The new rehabilitation scheme has enhanced the amount of financial assistance provided to released bonded labourers and given greater support to especially marginalised bonded labourers including orphans, people with disabilities, transgender people, women and children rescued from trafficking or sexual exploitation. It has increased funding for surveys aimed to identify if workers are undertaking bonded labour.

However, the scheme is problematic. It links the release of financial assistance for bonded labourers to the bonder’s conviction. No request for the release of financial assistance can be made by local government authorities without attaching the release certificate for every rescued bonded labourer, which requires listing the date of the bonder’s conviction. This linking erodes the scheme. In reality, criminal proceedings are rarely initiated against bonders. Of the few bonders prosecuted, very few are convicted. Witnesses turn hostile, charges are dropped and courts acquit the accused for lack of proof, despite the shift of the burden of proof onto the bonders by the 1976 Act. Years lapse before cases are concluded. A two and a half year trial is relatively short. In some instances, release certificates are not issued. However, bonded labourers must receive immediate financial assistance or they may fall back into bonded labour due to poverty, landlessness, lack of access to credit and/or employment opportunities and caste-based oppression. The National Human Rights Commission reports that of 25,477 bonded labourers identified between 2006 and 2015, only 277 cases are at conviction stage. The government hopes to rehabilitate 18.4 million persons by 2030. Yet in 2015 merely 92 cases of bonded labour were registered and only one case ended in conviction.

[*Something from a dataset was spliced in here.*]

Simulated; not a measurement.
{"formula": "NaTlCuBr3", "space_group": "P2_1/m", "property": "refractive index and optical absorption", "method": {"name": "r²SCAN+rVV10 by independent particles, moved to HSE06's gap, without excitons, local fields, phonons or spin–orbit coupling", "program": "dft", "known_error": "In our tests on 54 crystals with direct gaps over 1.2 eV, it missed the refractive index measured below the gap by 3% on average, while Abbe numbers were about a quarter too high, and absorption near the edge was often only half the measured."}, "notes": ["If p, d or f levels of Tl form a band edge, spin–orbit coupling mixes them, which can brighten a weak or forbidden transition, though not one that parity forbids, and can shrink the spread between polarisations.", "The onsets share the error of HSE06's gap. In our tests on 80 compounds of Cu or Ag, HSE06 missed the measured gap by 0.35 eV on average, and was usually too narrow.", "In our tests on five halides of Tl or Pb, HSE06's gap with the coupling was 0.4 to 1.0 eV narrower than the measured one.", "Coordinates of k are in the reciprocal axes of the conventional cell.", "The remaining notes are on the crystal's structure and ground state.", "r²SCAN binds monovalent Cu in halides too weakly against divalent Cu and the metal, by 0.3 to 0.5 eV for each Cu atom in our tests against measurement. So it makes the real CuCl, CuBr and CuI unstable, and halides with less Cu too stable.", "r²SCAN+rVV10 puts Cu's and Ag's filled d levels too high, so such a compound's gap is typically 1 to 2 eV too narrow, and can close.", "With spin–orbit coupling a gap in r²SCAN+rVV10 is usually too narrow, so it needn't be nearer the real one than the gap without."], "caution": "Some of these results are doubtful; see the notes after them.", "structure": {"cell": {"a": 9.098, "b": 4.113, "c": 9.268, "beta": 104.55}, "sites": [["Na", "2e", 0.1587, 0.25, 0.1399], ["Tl", "2e", 0.6952, 0.25, 0.2243], ["Cu", "2e", 0.5643, 0.25, 0.58], ["Br", "2e", 0.0506, 0.25, 0.8196], ["Br", "2e", 0.291, 0.25, 0.4694], ["Br", "2e", 0.6095, 0.25, 0.8547]], "relaxed_in": "r²SCAN+rVV10", "starting_structure": "a calculated one from the Alexandria database"}, "values": {"refractive_index_at_long_wavelengths": 1.96, "electronic_permittivity": 3.84, "refractive_index_at_589_nm": 2.02, "refractive_index_at_589_nm_by_polarisation": {"at 37° from a": 1.99, "along b": 2.02, "at 23° from c": 2.04}, "birefringence_at_long_wavelengths": 0.036, "birefringence_at_589_nm": 0.046, "abbe_number": 22, "onset_of_direct_absorption_at_1_per_μm_eV": 3.56, "onset_above_band_gap_eV": 0.09, "onset_of_direct_absorption_at_10_per_μm_eV": 4.53, "direct_absorption_at_589_nm_per_μm": 0, "efficiency_of_an_ideal_solar_cell_0.5_μm_thick_by_direct_absorption_percent": 1.0}, "ground_state": {"method": "r²SCAN+rVV10", "program": "dft", "energy_above_hull_meV_per_atom": 33, "magnetic_order": "none"}, "notes_on_the_results": {"notes": ["Every transition is moved up by 1.21 eV, which makes the least direct gap 3.46 eV, as in HSE06. That is also its band gap.", "The transition across r²SCAN+rVV10's least direct gap, at the zone-boundary point k = (0.5, 0, −0.5), is weak: its Kane energy 2|p|²/m is 0.33 eV, as a mean over polarisations. The first transition at that point whose mean Kane energy is 1 eV or more lies 0.84 eV higher.", "Some polarisation reaches 1 per μm at 3.48 eV, and at 4.04 eV all of them do, a spread of 0.56 eV. The first polarisation lies along b and the last at 10° from a, 90° apart.", "Up to 10 eV, the mean ε₂, smoothed by 0.1 eV, has peaks of 5.6 at 7.1 eV and 5.6 at 8.1 eV.", "Spin–orbit coupling, which is left out, narrows the least direct gap by 0.13 eV, and may move the onsets by as much."]}, "run_times": {"this_property": ["HSE06 single point with band energies (12 atoms, 30 k-points, bands at 6 k-points): 21 s on 16 vCPUs (Intel Xeon).", "r²SCAN+rVV10 single point with independent-particle optics (12 atoms, 48 k-points, 122 bands, k·p interpolation between the k-points): 76 s on 4 vCPUs (Intel Xeon).", "r²SCAN+rVV10 single point with independent-particle optics (12 atoms, 48 k-points, 1 k-point for the optics, 23 empty bands): 42 s on 4 vCPUs (Intel Xeon).", "Together these used 13 vCPU-minutes."]}}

The linking of conviction and financial assistance means bonded labourers are unlikely to be rehabilitated by the scheme. The linking of Aadhaar to the release of assistance is further likely to disrupt rehabilitation. Other pertinent issues such as the diligent identification of bonded labourers, alternative employment options and protection of civil liberties of bonded labourers remain unaddressed by the scheme. Due to its failure to employ a multi-faceted approach, the scheme seems unlikely to fulfil its purpose of providing financial assistance to bonded labourers.